A further point made is that due to the size and shape of Tennessee and the location of its major population centers, half of the population of the state lives within 20 miles of at least one other state and that all of the population lives no more than 65 miles from at least one other state, and that all of the surrounding states have a lower overall sales tax rate than Tennessee, meaning that many Tennesseans tend to make many purchases, especially major ones, in surrounding states, with Tennessee receiving no revenue from such transactions whatever, in essence making Tennesseans major taxpayers in surrounding states.

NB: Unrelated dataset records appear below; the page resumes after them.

First-principles data

ZnBe3O4 in I-42m, at 600 K by r²SCAN => ω at 50% κ_ph accumulation (100 nm grains) 172 1/cm, ω at 90% κ_ph accumulation (100 nm grains) 504 1/cm
hexagonal As1 Ba1 Ga1 O1 in P6₃mc, electrons in the conduction band by r2SCAN+SOC => S at carrier concentration 1e+18 cm⁻³ and T = 900 K -491 uV/K, S at carrier concentration 1e+19 cm⁻³ and T = 900 K -294 uV/K, S at carrier concentration 1e+20 cm⁻³ and T = 900 K -107 uV/K
rhombohedral Sr₂FeRhO₆ (strontium iron rhodium oxide) in R3̄ by r2SCAN+U => ⟨ω_ph⟩ 301 1/cm, Debye temperature from the first moment of the phonon density of states 578 K, largest frequency gap in the phonon band structure 81 1/cm, energy of zero-point lattice vibrations 56.1 meV atom⁻¹, heat capacity per unit mass at constant volume and 298 K 0.475 J/(g K)
monoclinic K3 Li1 Na2 O6 Te1 in Cc, free holes by HSE06+SOC (remark: The holes are so heavy that they may hop rather than move in bands, which the calculation assumes) => S at carrier concentration 1e+18 cm⁻³ and T = 900 K 844 uV/K, S at carrier concentration 1e+19 cm⁻³ and T = 900 K 646 uV/K, S at carrier concentration 1e+20 cm⁻³ and T = 900 K 448 uV/K, S at carrier concentration 1e+21 cm⁻³ and T = 900 K 249 uV/K
orthorhombic cesium tetrafluoroberyllate in Pnma by r²SCAN => r.m.s. amplitude of vibration of fluorine parallel to the a axis at 298 K 0.157 angstrom, √⟨u_b²⟩ of F at 298 K 0.163 angstrom, rms vibrational amplitude of fluorine in the c direction at 298 K 0.162 angstrom
tetragonal Ca1 Na2 O12 P4 in P4/nbm by r²SCAN => heat capacity per unit mass at constant volume and 298 K 0.770 J/(g K)
tetragonal Cd3 Mg2 S4 Te1 in I4̄m2 by r2SCAN+rVV10 and r2SCAN => square of the largest thickness-shear coupling factor k 4.2 %, largest thin-film piezoelectric coefficient e_31,f 0.34 C/m2, highest piezoelectric harvester figure of merit 1.6 GPa
tetragonal Sb4 Sc5 Te1 in I4/m by r²SCAN => room-temperature resistivity 20.0 μΩ·cm
orthorhombic intermetallic Ca₂ZnBi₂ in Cmc2₁ by r2SCAN+rVV10 and r2SCAN => elastic constant C11 93.3 GPa, elastic constant C12 33.0 GPa, elastic constant C13 27.1 GPa, elastic constant C22 71.7 GPa, elastic constant C23 22.3 GPa, elastic constant C33 35.0 GPa
cubic magnesium silicide in Fm3̄m, evaluated at temperature T = 600 K by r²SCAN => cubic anharmonic force as a percentage of the harmonic force at classical thermal displacements 28, Γ_4ph as a percentage of Γ_total for heat-carrying phonons 17, percentage contribution of tunneling to thermal conductivity 3
rhombohedral Y₆RhO₁₂ (yttrium rhodium oxide) in R3̄, evaluated at temperature T = 300 K by r²SCAN => Λ_median of heat-carrying phonons 40 nm, thermal-conductivity-weighted median phonon group velocity 3.4 km/s, median relaxation time of heat-carrying phonons 9.1 ps
rhombohedral Ge1 O6 Sc2 Zn1 in R3 by r²SCAN => powder SHG coefficient 2.31 pm/V, largest second-harmonic generation d coefficient for all-parallel polarisations 3.16 pm/V, nonlinear optical Miller delta δ_M 0.066 pm/V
A (100)-cut slab of Pd-In compound Pd2In3 (film thickness ~11 Å) was studied in DFT-PBEsol (remark: doubtful), where its electronic DOS in a window of about ±0.2 eV centered on the Fermi energy equals 0.436 states/eV per atom.

Within DFT-HSE06, a neutral V vacancy (site 1 of 2) in V5RhSi2 (space group P-4m2) (32-atom cell, from the pure elements) (remark: doubtful: it includes the strain energy of another functional's geometry) is found to have a ΔE_f of 2.74 eV.

Within DFT-r2SCAN, the (101) facet of Ga2Te5 (gallium telluride) (space group I4/m, #87) (5.1 Å thick) is found to have a surface formation energy of 0.14 J/m2.

Within DFT-PBEsol, the (0001) surface of MnPt3 (space group P63/mmc) (11.2 Å film) is found to have a magnetic moment of 1.07 Bohr magnetons per atom.

Within DFT-r2SCAN, RaCoO6At (space group P312, #149) is found to have a directionally averaged hole effective mass (harmonic mean) of 3.965 mₑ.

Within DFT-PBEsol, a neutral copper vacancy (6-fold site) in Y-Cu-Ga compound YCu4Ga (space group Cmmm, #65) (36-site supercell) is found to have an electronic DOS in a window of about ±0.4 eV centered on the Fermi energy of 0.507 states/eV per atom.

The (001) facet of Ni8Ga2Sb (nickel gallium antimonide) (space group C2/m, #12) (10.9 Å thick) was studied in HSEsol, where its electronic DOS in a window of about ±0.2 eV centered on the Fermi energy equals 0.465 states/eV per atom.

InAl5Sb2As4 (space group Pm) was studied in DFT-PBEsol, where its cell volume per atom equals 25.8 A^3/atom.

the Sc-Ru-Ni compound Sc2Ru3Ni (space group R-3m, #166) was studied in DFT-r2SCAN, where its lattice parameter along the a axis equals 5.093 Å, its c lattice constant equals 12.44 Å, its mass per unit volume equals 8.053 g/cm3, its mean nearest-neighbour distance equals 2.686 Å and its average distance between Sc and its 16 nearest neighbours equals 3.017 Å.

the Ca-Cu compound Ca4Cu (space group P-1, #2) was studied in DFT-r2SCAN, where its lattice parameter along the a axis equals 6.335 Å, its lattice parameter b equals 7.511 Å and its c lattice constant equals 8.528 Å.

The (10-10) surface of CaMg3 (space group P63/mmc) (11.7 Å film) was studied in optB88-vdW (remark: doubtful), where its electronic DOS in a window of about ±0.2 eV centered on the Fermi energy equals 0.565 states/eV per atom.

Within optB88-vdW, the (110) facet of Ru-Sn compound RuSn (space group Pm-3m, #221) (9.0 Å thick) is found to have a workfunction of 4.86 eV.

Within HISS, the (010) facet of Mg-Rh-Bi compound Mg5Rh6Bi (space group Cmmm, #65) (19.8 Å thick) (remark: doubtful: it includes the strain energy of another functional's geometry) is found to have a surface formation energy of 1.81 J/m2.

SrGe2Br6 (space group C2/m, #12) was studied in r2SCAN+rVV10, where its lattice parameter along the a axis equals 17.20 Å, its lattice parameter b equals 4.177 Å, its c lattice constant equals 8.035 Å, its mass per unit volume equals 4.139 g/cm3, its mean nearest-neighbour distance equals 2.825 Å and its conventional-cell β equals 98.20 °.

Within TM, a neutral Hf vacancy in Y2HfZrN4 (space group P2/m) (64-atom cell) (remark: doubtful) is found to have an electronic DOS in a window of about ±0.4 eV centered on the Fermi energy of 0.165 states/eV per atom.

Within DFT-PBEsol, the La-Rh-In-Sn compound La3RhIn3Sn2 (space group P-62m, #189) is found to have a C33 of 121.4 GPa, a C44 of 58.60 GPa, a ν (Hill average) of 0.242, a polycrystalline longitudinal sound velocity of 4.023 km/s, a polycrystalline transverse sound velocity of 2.348 km/s and a θ_D from the mean sound velocity of 262.4 K.

A neutral nickel vacancy (next to 12 Ni) in Fe-Ni compound FeNi7 (space group I4/mmm, #139) (32-site supercell, μ_Ni at the Ni-rich limit) was studied in PET-OMat-S (machine-learned potential), where its ΔE_f equals 1.56 eV.

Substitutional sulfur on the arsenic site (site 1 of 2) in Ga3NPAs (space group Cm, #8) (1 in every 6 substituted) was studied in DFT-HSE06, where its electronic DOS in a window of about ±0.4 eV centered on the Fermi energy equals 0.080 states/eV per atom.

Within DFT-HSE06, substitutional indium on the thallium site in Y-Tl compound Y3Tl (space group R-3m, #166) (+0.75% biaxial strain in the (111) plane, 1/9 doping) is found to have an electronic DOS in a window of about ±0.4 eV centered on the Fermi energy of 1.149 states/eV per atom.

Within DFT-r2SCAN, the Ti-Zn compound TiZn (space group P4/mmm, #123) is found to have a lattice parameter along the a axis of 2.857 Å, a c lattice constant of 3.724 Å, a mass per unit volume of 6.185 g/cm3, a mean nearest-neighbour distance of 2.748 Å and a minimum atomic pair distance r_min of 2.748 Å.

Neutral interstitial palladium in hexagonal PdTe (32-site supercell) was studied in SCAN, where its electronic DOS in a window of about ±0.4 eV centered on the Fermi energy equals 0.506 states/eV per atom.

Within BEEF-vdW, Si substituting for Ga in HfGaAl (space group P4/nmm) (1 in 8) is found to have an electronic DOS in a window of about ±0.4 eV centered on the Fermi energy of 0.414 states/eV per atom.

Within DFT (LDA), a nanosheet of ordered W0.2Mo0.8Se2 (space group Cm, #8) (1-layer-thick film) (remark: doubtful: it includes the strain energy of another functional's geometry) is found to have an E_f of -0.59 eV/atom.

Within DFT-r2SCAN, ordered PdGeSe0.5S0.5 (space group P21, #4) is found to have a mass per unit volume of 7.206 g/cm3, a mean nearest-neighbour distance of 2.407 Å, a lattice parameter along the a axis of 5.987 Å, a lattice parameter b of 5.956 Å, a c lattice constant of 6.064 Å and a conventional-cell β of 90.71 °.

Within DFT-r2SCAN, a neutral germanium-on-gallium antisite in Rh5Ga2Ge (rhodium gallium germanide) (space group Pbam, #55) (32-atom cell, chemical potentials of the pure elements) is found to have a ΔE_f of 0.30 eV.

CrPO5 (space group P4/n) was studied in DFT-HSE06, where its maximum atom-resolved spin moment equals 1.183 Bohr magnetons.

The (010) surface of Rb2ZrCl4Br2 (space group C2/m) (3.6 Å film) was studied in optPBE-vdW, where its E_vac − E_VBM equals 6.90 eV.

Within r2SCAN+rVV10, substitutional silver on the copper site in CuInCrS4 (copper indium chromium sulfide) (space group Imma, #74) (1 in every 4 substituted) is found to have an electronic DOS in a window of about ±0.4 eV centered on the Fermi energy of 0.503 states/eV per atom, a DOS spin polarization near E_F of 46.50 %, a net μ_spin per cell of 8.344 Bohr magnetons and a maximum atom-resolved spin moment of 2.796 Bohr magnetons.

Within DFT-r2SCAN, substitutional cadmium on the palladium site in Y-Pd-Ag compound Y4Pd2Ag (space group R-3m, #166) (1 in every 8 substituted) is found to have an electronic DOS in a window of about ±0.4 eV centered on the Fermi energy of 0.751 states/eV per atom.

A neutral aluminum vacancy (site 1 of 3) in GaAl5Sb6 (gallium aluminum antimonide) (space group R3, #146) (48-atom cell, chemical potentials of the pure elements) was studied in PET-OMAD-S (machine-learned potential), where its ΔE_f equals 2.32 eV.

Within DFT-PBEsol, a neutral P-on-Cu antisite in La3Cu4P4O2 (space group I4/mmm) (26-atom cell) is found to have an electronic DOS in a window of about ±0.4 eV centered on the Fermi energy of 0.246 states/eV per atom.

Substitutional iridium on the magnesium site in wurtzite MgTe (Ir doping level: 4.17%) was studied in DFT-PBEsol, where its net μ_spin per cell equals 3 Bohr magnetons and its maximum atom-resolved spin moment equals 1.357 Bohr magnetons.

Calculations on InGa2BAs3P in Cm with LDA (remark: doubtful: it includes the strain energy of another functional's geometry) yield an energy of mixing ΔE_mix (reference states: InGa2BAs4 and InGa2BP4, both in space group Cm) of 9.450 meV/atom.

Computed values

At the SOGGA level, sphalerite ZnSe (remark: without LO-TO splitting) shows a highest zone-center phonon frequency of 214 cm-1. Experiment gives it a highest zone-centre phonon of 205 cm⁻¹ (zinc blende, powder, 300 K, Raman scattering). According to DFT-LDA, tetragonal Al2At3 (I41/amd, no. 141) (remark: without LO-TO splitting) has a highest zone-center phonon frequency of 147 cm-1. At the hybrid DFT (HSE06) level, hexagonal TaGeSe2 (P-6m2, no. 187) (remark: without LO-TO splitting) shows a highest zone-center phonon frequency of 293 cm-1. According to DFT (r2SCAN), orthorhombic Ca2Co4B4ON (Cmmm, no. 65) (under uniaxial strain of -1.2% in the [100] direction) (remark: without LO-TO splitting) has a highest zone-center phonon frequency of 1154 cm-1. At the DFT (r2SCAN) level, monoclinic MgGaTlSe2Te2 (C2, no. 5) (remark: without LO-TO splitting) shows a highest zone-center phonon frequency of 258 cm-1. According to DFT (r2SCAN), orthorhombic RbKCsTiOF5 (Imm2, no. 44) (remark: without LO-TO splitting) has a highest zone-center phonon frequency of 855 cm-1. At the DFT (PBEsol) level, monoclinic InAl7N5AsP2 (Pm, no. 6) (under uniaxial strain of +1% in the [010] direction) (remark: without LO-TO splitting) shows a highest zone-center phonon frequency of 713 cm-1. According to DFT (PBEsol), wurtzite GaP (P63mc) (+3% biaxial strain in the (11-20) plane) (remark: without LO-TO splitting) has a highest zone-center phonon frequency of 345 cm-1. Experimentally, unstrained GaP (F-43m) has a highest zone-centre phonon of 364.8 cm⁻¹ (far-infrared ellipsometry). According to hybrid DFT (HSE06), L12 AuAg3 (Pm-3m, no. 221) (remark: without LO-TO splitting) has a highest zone-center phonon frequency of 155 cm-1. According to DFT (r2SCAN), SrCuO2 (Cmcm) (-3% biaxial strain in the (010) plane, other dimensions held) (remark: without LO-TO splitting) has a highest zone-center phonon frequency of 650 cm-1. Experimentally, unstrained SrCuO2 (Cmcm) has a highest zone-centre phonon of 580 cm⁻¹ (single crystal, polarized far-infrared reflectivity fit). According to DFT (PBEsol), ZrTaPd10 (C2/m) (remark: without LO-TO splitting) has a highest zone-center phonon frequency of 223 cm-1. According to DFT (PBEsol), trigonal ordered HgSe0.5Te0.5 (P3m1, no. 156) (remark: without LO-TO splitting) has a highest zone-center phonon frequency of 167 cm-1. According to r2SCAN+D3(BJ), orthorhombic Mg3O2Se (Immm, no. 71) (remark: without LO-TO splitting) has a highest zone-center phonon frequency of 445 cm-1. At the DFT (PBEsol) level, Pt2Mo-type VNi2 (Immm, no. 71) (under uniaxial strain of +2% in the [001] direction) (remark: without LO-TO splitting) shows a highest zone-center phonon frequency of 276 cm-1. According to SOGGA11, SrCd5 (P6/mmm) (remark: doubtful: it relaxed to a cell whose proportions differ from the given one's by over 8%; without LO-TO splitting) has a highest zone-center phonon frequency of 122 cm-1. According to DFT (r2SCAN), hexagonal Ba3As2Bi (P-62m, no. 189) (remark: without LO-TO splitting) has a highest zone-center phonon frequency of 191 cm-1. At the DFT (PBEsol) level, Ba3S2Te (P-3m1) (on the lattice of Pb3S2Te) (remark: without LO-TO splitting) shows a highest zone-center phonon frequency of 266 cm-1. At the DFT (r2SCAN) level, chalcopyrite CuAlTe2 (under biaxial strain of +3% in the (100) plane, other dimensions fixed) (remark: without LO-TO splitting) shows a highest zone-center phonon frequency of 300 cm-1. According to PET-MAD-S 1.6 (machine-learned potential), rhombohedral Ca4N2HCl (R-3m, no. 166) (remark: without LO-TO splitting) has a highest zone-center phonon frequency of 812 cm-1. According to SevenNet-0 (machine-learned potential), Ta5Pd2 (I4/mmm) (remark: without LO-TO splitting) has a highest zone-center phonon frequency of 166 cm-1. At the DFT (PBEsol) level, tetragonal GaAsS4 (I-4, no. 82) (lattice parameters set to InAsS4 values) (remark: without LO-TO splitting) shows a highest zone-center phonon frequency of 389 cm-1. According to EAM (force field), monoclinic Ti2CuAl3 (Pm, no. 6) (remark: doubtful: it relaxed to a cell whose proportions differ from the given one's by over 8%; without LO-TO splitting) has a highest zone-center phonon frequency of 305 cm-1. At the hybrid DFT (HSE06) level, YInO3 (Pnma) (+3% biaxial strain in the (001) plane) (remark: without LO-TO splitting) shows a highest zone-center phonon frequency of 617 cm-1. Experimentally, unstrained YInO3 (P63cm) has a highest zone-centre phonon of 611 cm⁻¹ (powder, 295 K, Raman). At the SevenNet-l3i5 (machine-learned potential) level, ScPt (Cmcm) (remark: without LO-TO splitting) shows a highest zone-center phonon frequency of 206 cm-1. According to DFT (PBEsol), tetragonal NiPt5Fe2 (I4/mmm, no. 139) (under biaxial strain of -3.6% in the (001) plane) (remark: without LO-TO splitting) has a highest zone-center phonon frequency of 252 cm-1. According to DFT (r2SCAN), In3Ga2P2Sb3 (R3m) (+0.5% uniaxial strain along [0001]) (remark: without LO-TO splitting) has a highest zone-center phonon frequency of 317 cm-1. At the DFT (PBEsol) level, BeAl2SiN4 (I-42m) (remark: without LO-TO splitting) shows a highest zone-center phonon frequency of 800 cm-1. According to PBEsol+D3(BJ), cubic CsRb2P (Fm-3m, no. 225) (lattice parameters set to CsRb2As values) (remark: without LO-TO splitting) has a highest zone-center phonon frequency of 114 cm-1. At the BEEF-vdW level, rhombohedral Be3ZnS3Se (R3m, no. 160) (remark: without LO-TO splitting) shows a highest zone-center phonon frequency of 605 cm-1. According to optB88-vdW, monoclinic TeBr3 (Cm, no. 8) (pressurized to 0.5 GPa) (remark: without LO-TO splitting) has a highest zone-center phonon frequency of 210 cm-1. At the SevenNet-l3i5 (machine-learned potential) level, tetragonal TiMo7 (P4/mmm, no. 123) (remark: without LO-TO splitting) shows a highest zone-center phonon frequency of 213 cm-1. At the DFT-LDA level, monoclinic Sr6AuN (C2/m, no. 12) (remark: without LO-TO splitting) shows a highest zone-center phonon frequency of 296 cm-1.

TFT also made the point that even many affluent Tennesseans could benefit from the fact that state income taxes are deductible from for purposes of computing liability for federal income tax, whereas sales taxes (as of 2003), were not. The Congress changed this in October 2004.
[edit] Counter argument
The counter-argument is made by groups such as Tennessee Tax Revolt. First, that the overall burden of taxation imposed by all levels of government, including the federal government, shows that poorer Tennesseeans, like poorer Americans in general, pay a lower share of their income in taxes overall than wealthy ones. They add that food purchased by persons receiving benefits such as food stamps is automatically tax-exempt. Further, they argue true "fairness" is epitomized by the sales tax, which is the only tax which directly affects persons who work in the so-called underground economy which is driven by cash. Hence it represents the only tax paid by undocumented aliens, drug dealers, pimps and prostitutes. They further point out that Tennessee does impose a flat income tax of 6% on dividends and some interest. This income tax is paid almost entirely by more affluent Tennesseans, since the first $1250 of such income, and all such income from bank interest payments, is exempt.
[edit] Goals
TFT hopes to overcome the general resistance to a state income tax by showing that somewhere between two-thirds and four-fifths of all Tennessee residents would pay less tax by switching to an income-tax centered system of taxation. Their current literature suggests that the overall sales tax rate could be lowered to 5.75% and more revenue still be generated by the state with the implementation of a modest income tax. Opponents argue that there would be no guarantee that the sales tax rates, once lowered, would not soon be raised again.